#### Your task:
Look below for the lines from the one with "At the r2SCAN+U level, CuGaO(AsO₄)" to the one with "BiCu2VO6; P-1; r2SCAN+U;", and copy exactly those lines, both ends included.

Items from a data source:
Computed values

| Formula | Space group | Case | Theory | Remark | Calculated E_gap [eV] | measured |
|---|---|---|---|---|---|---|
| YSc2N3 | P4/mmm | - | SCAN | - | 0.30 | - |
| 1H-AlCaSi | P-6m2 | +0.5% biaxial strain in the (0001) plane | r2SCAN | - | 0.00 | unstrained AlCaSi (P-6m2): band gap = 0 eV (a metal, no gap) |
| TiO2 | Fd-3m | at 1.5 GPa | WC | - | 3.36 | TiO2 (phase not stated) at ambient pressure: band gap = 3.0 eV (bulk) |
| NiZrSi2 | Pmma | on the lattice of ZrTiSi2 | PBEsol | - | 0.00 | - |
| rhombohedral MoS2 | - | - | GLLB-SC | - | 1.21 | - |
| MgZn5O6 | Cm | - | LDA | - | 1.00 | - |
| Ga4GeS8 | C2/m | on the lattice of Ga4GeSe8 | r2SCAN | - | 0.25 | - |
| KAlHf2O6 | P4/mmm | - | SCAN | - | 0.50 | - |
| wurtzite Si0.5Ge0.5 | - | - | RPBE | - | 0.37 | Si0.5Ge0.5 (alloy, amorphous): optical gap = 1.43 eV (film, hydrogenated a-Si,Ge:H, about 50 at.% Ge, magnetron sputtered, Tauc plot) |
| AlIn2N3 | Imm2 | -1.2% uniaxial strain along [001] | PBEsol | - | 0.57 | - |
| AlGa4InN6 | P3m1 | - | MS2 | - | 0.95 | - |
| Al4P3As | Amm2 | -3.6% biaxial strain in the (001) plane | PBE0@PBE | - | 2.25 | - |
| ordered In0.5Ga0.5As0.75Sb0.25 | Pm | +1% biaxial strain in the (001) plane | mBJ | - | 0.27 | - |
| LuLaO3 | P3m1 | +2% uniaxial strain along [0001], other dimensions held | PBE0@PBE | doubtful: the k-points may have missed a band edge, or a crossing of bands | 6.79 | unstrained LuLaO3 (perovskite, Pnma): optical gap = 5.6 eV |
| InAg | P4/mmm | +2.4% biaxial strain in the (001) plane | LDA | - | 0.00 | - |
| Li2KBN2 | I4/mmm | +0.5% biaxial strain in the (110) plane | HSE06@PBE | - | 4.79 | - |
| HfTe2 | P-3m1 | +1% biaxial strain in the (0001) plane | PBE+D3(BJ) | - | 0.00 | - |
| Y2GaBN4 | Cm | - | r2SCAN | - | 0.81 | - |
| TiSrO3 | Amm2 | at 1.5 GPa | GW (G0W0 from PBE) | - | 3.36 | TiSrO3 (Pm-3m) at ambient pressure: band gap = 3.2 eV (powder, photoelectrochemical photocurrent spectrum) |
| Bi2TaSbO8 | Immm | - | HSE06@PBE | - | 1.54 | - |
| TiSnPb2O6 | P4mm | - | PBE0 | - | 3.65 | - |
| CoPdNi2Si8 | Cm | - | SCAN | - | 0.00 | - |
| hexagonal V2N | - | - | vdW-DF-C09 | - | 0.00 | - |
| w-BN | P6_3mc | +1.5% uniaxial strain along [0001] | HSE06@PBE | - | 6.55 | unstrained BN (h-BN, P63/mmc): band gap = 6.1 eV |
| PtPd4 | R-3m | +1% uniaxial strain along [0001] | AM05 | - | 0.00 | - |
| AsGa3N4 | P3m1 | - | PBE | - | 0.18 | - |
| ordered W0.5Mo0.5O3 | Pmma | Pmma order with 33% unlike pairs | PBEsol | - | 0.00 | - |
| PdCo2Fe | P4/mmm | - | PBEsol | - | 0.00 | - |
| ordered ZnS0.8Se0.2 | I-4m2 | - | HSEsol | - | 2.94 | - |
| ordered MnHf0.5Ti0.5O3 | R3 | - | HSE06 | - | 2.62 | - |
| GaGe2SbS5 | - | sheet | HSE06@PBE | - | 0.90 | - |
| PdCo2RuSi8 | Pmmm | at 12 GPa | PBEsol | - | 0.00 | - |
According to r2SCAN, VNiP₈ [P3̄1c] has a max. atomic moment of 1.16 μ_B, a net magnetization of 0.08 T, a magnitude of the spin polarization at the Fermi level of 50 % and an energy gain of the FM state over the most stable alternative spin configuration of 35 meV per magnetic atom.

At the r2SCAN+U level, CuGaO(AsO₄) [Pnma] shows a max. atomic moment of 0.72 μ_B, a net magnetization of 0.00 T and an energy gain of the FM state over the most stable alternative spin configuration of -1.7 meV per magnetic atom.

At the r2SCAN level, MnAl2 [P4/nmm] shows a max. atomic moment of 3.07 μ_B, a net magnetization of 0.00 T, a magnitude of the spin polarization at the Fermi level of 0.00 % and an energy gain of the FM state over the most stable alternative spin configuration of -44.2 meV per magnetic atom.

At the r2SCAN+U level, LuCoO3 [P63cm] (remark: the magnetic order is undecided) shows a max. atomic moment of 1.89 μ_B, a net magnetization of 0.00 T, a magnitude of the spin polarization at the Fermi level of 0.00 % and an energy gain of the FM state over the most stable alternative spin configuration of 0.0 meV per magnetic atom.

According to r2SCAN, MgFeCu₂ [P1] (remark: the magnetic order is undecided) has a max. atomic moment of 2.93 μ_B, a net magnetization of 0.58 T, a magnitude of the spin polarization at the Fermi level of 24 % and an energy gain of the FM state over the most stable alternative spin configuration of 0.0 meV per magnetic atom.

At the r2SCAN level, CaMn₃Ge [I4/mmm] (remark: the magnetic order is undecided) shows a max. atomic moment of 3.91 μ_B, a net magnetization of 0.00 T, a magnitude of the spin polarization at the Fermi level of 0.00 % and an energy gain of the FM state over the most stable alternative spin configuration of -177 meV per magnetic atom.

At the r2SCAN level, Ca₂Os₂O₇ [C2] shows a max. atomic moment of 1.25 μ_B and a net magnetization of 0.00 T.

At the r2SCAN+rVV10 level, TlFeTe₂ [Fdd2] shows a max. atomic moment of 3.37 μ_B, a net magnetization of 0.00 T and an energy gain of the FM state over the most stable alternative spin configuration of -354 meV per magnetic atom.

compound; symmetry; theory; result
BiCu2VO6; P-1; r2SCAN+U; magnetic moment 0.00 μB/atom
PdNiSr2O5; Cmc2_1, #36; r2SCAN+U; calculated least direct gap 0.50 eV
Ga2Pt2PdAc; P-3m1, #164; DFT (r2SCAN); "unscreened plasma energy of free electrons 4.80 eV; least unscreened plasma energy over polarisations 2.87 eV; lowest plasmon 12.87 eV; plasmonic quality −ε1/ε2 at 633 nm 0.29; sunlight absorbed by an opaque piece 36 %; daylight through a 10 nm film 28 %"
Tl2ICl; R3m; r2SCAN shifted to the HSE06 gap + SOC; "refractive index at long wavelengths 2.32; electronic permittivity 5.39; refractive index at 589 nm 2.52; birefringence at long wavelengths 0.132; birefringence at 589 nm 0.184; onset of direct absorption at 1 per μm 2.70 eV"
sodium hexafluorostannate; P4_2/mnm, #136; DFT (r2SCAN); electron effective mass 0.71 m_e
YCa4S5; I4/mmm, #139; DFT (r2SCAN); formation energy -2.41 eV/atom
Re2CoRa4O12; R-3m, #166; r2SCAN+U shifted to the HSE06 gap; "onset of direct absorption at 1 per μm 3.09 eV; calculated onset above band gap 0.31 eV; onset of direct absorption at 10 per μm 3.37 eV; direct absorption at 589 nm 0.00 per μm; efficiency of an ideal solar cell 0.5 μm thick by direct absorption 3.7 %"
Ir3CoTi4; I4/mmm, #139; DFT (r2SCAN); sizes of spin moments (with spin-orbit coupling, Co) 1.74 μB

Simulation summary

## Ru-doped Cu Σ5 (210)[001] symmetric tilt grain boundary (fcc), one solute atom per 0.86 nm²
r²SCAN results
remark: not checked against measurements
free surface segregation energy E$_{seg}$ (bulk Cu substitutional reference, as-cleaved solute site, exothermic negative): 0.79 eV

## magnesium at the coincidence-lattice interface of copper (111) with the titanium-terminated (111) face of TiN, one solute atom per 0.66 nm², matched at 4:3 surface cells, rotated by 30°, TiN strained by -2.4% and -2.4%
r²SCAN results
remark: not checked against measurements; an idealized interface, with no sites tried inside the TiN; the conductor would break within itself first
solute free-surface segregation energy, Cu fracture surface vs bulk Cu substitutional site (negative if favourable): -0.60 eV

...

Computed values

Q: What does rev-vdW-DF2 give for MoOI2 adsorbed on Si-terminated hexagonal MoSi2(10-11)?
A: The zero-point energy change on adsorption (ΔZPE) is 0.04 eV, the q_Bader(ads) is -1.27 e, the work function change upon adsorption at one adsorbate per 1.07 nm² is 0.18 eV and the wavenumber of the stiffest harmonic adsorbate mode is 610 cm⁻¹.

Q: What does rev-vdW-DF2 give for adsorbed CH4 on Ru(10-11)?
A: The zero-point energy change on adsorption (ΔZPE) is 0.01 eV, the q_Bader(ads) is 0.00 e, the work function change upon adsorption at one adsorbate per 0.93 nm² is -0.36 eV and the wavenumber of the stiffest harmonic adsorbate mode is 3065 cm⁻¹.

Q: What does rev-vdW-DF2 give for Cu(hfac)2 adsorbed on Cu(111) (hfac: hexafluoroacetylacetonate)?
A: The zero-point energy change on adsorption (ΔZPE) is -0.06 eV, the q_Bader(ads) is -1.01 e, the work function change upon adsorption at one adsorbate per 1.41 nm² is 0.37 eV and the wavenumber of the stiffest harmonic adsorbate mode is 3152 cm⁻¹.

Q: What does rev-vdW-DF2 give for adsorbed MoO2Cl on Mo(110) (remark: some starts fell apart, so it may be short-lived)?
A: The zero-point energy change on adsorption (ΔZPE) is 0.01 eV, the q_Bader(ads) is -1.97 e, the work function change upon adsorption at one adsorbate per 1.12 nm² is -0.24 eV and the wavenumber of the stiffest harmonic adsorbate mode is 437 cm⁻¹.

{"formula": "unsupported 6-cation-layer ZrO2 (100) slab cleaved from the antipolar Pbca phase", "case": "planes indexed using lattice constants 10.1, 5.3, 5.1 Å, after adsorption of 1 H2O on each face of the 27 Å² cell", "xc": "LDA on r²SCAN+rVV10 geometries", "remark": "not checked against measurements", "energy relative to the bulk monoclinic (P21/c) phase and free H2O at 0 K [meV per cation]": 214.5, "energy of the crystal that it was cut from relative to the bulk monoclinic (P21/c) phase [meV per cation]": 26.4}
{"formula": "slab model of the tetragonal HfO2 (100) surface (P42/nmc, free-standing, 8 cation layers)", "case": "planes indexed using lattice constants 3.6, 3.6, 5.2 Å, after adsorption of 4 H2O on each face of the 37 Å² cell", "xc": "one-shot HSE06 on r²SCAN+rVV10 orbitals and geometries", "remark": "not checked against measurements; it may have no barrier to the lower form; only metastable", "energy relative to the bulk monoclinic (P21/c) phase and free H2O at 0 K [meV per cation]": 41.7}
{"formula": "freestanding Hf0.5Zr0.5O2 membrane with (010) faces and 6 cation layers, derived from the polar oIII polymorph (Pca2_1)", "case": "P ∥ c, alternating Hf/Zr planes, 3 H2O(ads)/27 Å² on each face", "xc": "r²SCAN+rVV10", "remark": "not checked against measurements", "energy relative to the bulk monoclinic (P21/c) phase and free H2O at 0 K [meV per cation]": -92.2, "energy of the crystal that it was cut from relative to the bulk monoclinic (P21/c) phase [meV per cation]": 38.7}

#### Response to the exercise:
At the r2SCAN+U level, CuGaO(AsO₄) [Pnma] shows a max. atomic moment of 0.72 μ_B, a net magnetization of 0.00 T and an energy gain of the FM state over the most stable alternative spin configuration of -1.7 meV per magnetic atom.

At the r2SCAN level, MnAl2 [P4/nmm] shows a max. atomic moment of 3.07 μ_B, a net magnetization of 0.00 T, a magnitude of the spin polarization at the Fermi level of 0.00 % and an energy gain of the FM state over the most stable alternative spin configuration of -44.2 meV per magnetic atom.

At the r2SCAN+U level, LuCoO3 [P63cm] (remark: the magnetic order is undecided) shows a max. atomic moment of 1.89 μ_B, a net magnetization of 0.00 T, a magnitude of the spin polarization at the Fermi level of 0.00 % and an energy gain of the FM state over the most stable alternative spin configuration of 0.0 meV per magnetic atom.

According to r2SCAN, MgFeCu₂ [P1] (remark: the magnetic order is undecided) has a max. atomic moment of 2.93 μ_B, a net magnetization of 0.58 T, a magnitude of the spin polarization at the Fermi level of 24 % and an energy gain of the FM state over the most stable alternative spin configuration of 0.0 meV per magnetic atom.

At the r2SCAN level, CaMn₃Ge [I4/mmm] (remark: the magnetic order is undecided) shows a max. atomic moment of 3.91 μ_B, a net magnetization of 0.00 T, a magnitude of the spin polarization at the Fermi level of 0.00 % and an energy gain of the FM state over the most stable alternative spin configuration of -177 meV per magnetic atom.

At the r2SCAN level, Ca₂Os₂O₇ [C2] shows a max. atomic moment of 1.25 μ_B and a net magnetization of 0.00 T.

At the r2SCAN+rVV10 level, TlFeTe₂ [Fdd2] shows a max. atomic moment of 3.37 μ_B, a net magnetization of 0.00 T and an energy gain of the FM state over the most stable alternative spin configuration of -354 meV per magnetic atom.

compound; symmetry; theory; result
BiCu2VO6; P-1; r2SCAN+U; magnetic moment 0.00 μB/atom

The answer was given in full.